10 February 2016
We’re excited to be publishing The Accusation by Bandi, a collection of short stories by a North Korean writer, a man who is still living under the regime and writing under a pseudonym.
Deeply moving, and written with pathos, unexpected beauty, and precision, this book transports the reader to the world of 1990s North Korea. Like all good fiction this collection is full of characters with real, tough stories: from the wife who struggles to make breakfast every day during a famine, to the factory supervisor who does his best not to denounce a family friend while staying on the party’s good side, to the mother who brings up her child in a world filled with frightening propaganda. These are profound and eye-opening stories that recall aspects of some Soviet writers.
The Accusation will be published in spring 2017.
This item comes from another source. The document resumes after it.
DFT results

1. 3R-NbS2 [R3m], at 1 GPa: rev-vdW-DF2 volume 18.7 A^3/atom
2. CaLu2O4 [Fd-3m, No. 227]: CAM-B3LYP bulk modulus K 129 GPa
3. Y3Ga2SnGe [Cm, No. 8]: HSE06 calculated band-gap energy 0.00 eV
4. RuNi3 [Pm-3m, No. 221], constrained to the RuPd3 lattice: rSCAN density of states within about 0.2 eV of the Fermi energy 0.851 states/eV per atom, mean Fermi velocity ⟨v_F⟩ 2.750 10⁵ m/s, spin polarization P close to the Fermi level -69.73 %, maximum site-projected spin moment 2.163 μ_B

Hannah Westland, Serpent’s Tail publisher, said: ‘There’s such an informational black hole around North Korea that anything that slips across the 38th parallel deserves attention. But The Accusation isn’t just a book with a good story behind it: in fact, it’s a collection of perfectly crafted novellas that, like Solzhenitsyn’s work, speak with the dissident’s authority and truth-to-power directness. They have a classical construction that makes you think back to the great early practitioners of the form – Gogol, Maupassant, Chekov even; an absurdist approach to satire that recalls Ionesco’s Rhinoceros; and a biting wit that reminds you of that other great Russian literary dissident, Mikhail Bulgakov. Of course, the fact that Bandi has almost certainly never had access to either of these two latter writers underlines the quality of his own work. We look forward to working with Grove in the US and Bandi’s international publishers to ensure this groundbreaking book is one of the major publishing events of 2017′.